Metro Manila (CNN Philippines) — Japanese automaker Toyota Motor is optimistic as it bids to introduce its hybrid electric vehicles (HEV) to a wider Philippine market.

The optimism comes as the company struggles to expand the sales growth of its HEV models since it forayed into sustainable mobility a decade ago.

Since it launched its first hybrid car in 2009 in the country, Toyota has only sold about 300 units. The company cites the high cost for low sales. A unit of its hybrid models is currently sold at P2.3 million - enough to buy two passenger cars.

"We need a new product, a new price, and also education to the customers. We're also appealing to the government to provide the additional support," Toyota Motor Philippines (TMP) President Satoru Suzuki said at the sidelines of the company's technology forum Wednesday in Taguig City.

A cut-body, cross section model of the Prius was exhibited during the event to better explain how Toyota's hybrid technology works.

The conference is among the automaker's initiatives to promote hybrid technology among Filipinos.
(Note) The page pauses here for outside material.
DFT results

r2SCAN+rVV10 on rev-vdW-DF2 geometries predicts that an ordered monolayer of the alcohol C18H38O (R-OH → RO* + H*, R = octadecyl, H* on a surface anion) on bare α-Al2O3(0001) (5.11 molecules per nm², 1 per cell) (remark: this kind of calculation missed its lab check; such changes were mostly too negative) has a ΔWF upon coating (vacuum-level offset, band bending not included) of 1.05 eV.
scalar-relativistic r2SCAN gives a pair of neutral F and Se atoms in vacuum (lowest electronic state found, positive if the Se end is positive) a μ at 0.45 Å separation of -1.24 D, a μ at 0.5 Å separation of -0.58 D, a μ at 0.6 Å separation of -4.03 D, a μ at 0.7 Å separation of -3.88 D, a μ at 0.8 Å separation of -3.65 D and a μ at 0.9 Å separation of -3.35 D.
binary-encounter-Bethe (BEB) theory on Hartree-Fock orbitals with an ωB97M-V threshold gives gaseous CMe2 (name: dimethylcarbon) (remark: not checked against measurements; a ground state's spin is unsure) a total electron ionization (EI) cross-section maximum of 8.12 Å² and an electron energy at the ionization cross section maximum of 72 eV.
rev-vdW-DF2//r2SCAN+rVV10 predicts that the etch step *RuF4 + *F → RuF5(g) (the Ru is an adatom, and takes F from the terrace) on Ru(0001) with 8.9 F/nm² on the terrace (1.01 nm² cell) (remark: not checked against measurements; its electronic state is in doubt; the open-shell product is less sure) has a desorption energy of the gaseous product from its lowest adsorbed form found of 3.29 eV.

TMP during the event laid out its roadmap called "Toyota Environmental Challenge 2050," which aims to eliminate the company's carbon emissions in the next three decades.

The initiative includes methods such as the use of a wide array of hybrid and electric vehicles with little to no carbon emissions, reduction and reuse of natural resources in manufacturing, and promoting collaboration among the public sector and academe.

TMP is turning to the government in lowering tax on imports and giving manufacturers of HEVs tax incentives, which in turn can lower the price of its hybrid models to as low as P1.6 million.

Suzuki highlighted the role of the public sector in attaining the company's goal of reaching more Filipino consumers. For example, he said, the company's sales from its hybrid cars improved following the implementation of the tax reform law, which lowers excise taxes on HEVs.

"Only at the time after the new tax, TRAIN law started in last two years, at the time the government gave some special benefits to private [manufacturers] after that especially our hybrid model sales have increased," Suzuki said.

Meanwhile, Rommel Gutierrez, TMP First Vice President for Corporate Affairs, said with enough awareness among Filipino consumers, the company can boost its sales for hybrid units in the coming years.

"We are confident that sales would increase... [Five to nine] years reasonable," Gutierrez said.

"We're just starting. We need to promote technology... In the coming years, it's just a matter of time we need to make the public aware," he added.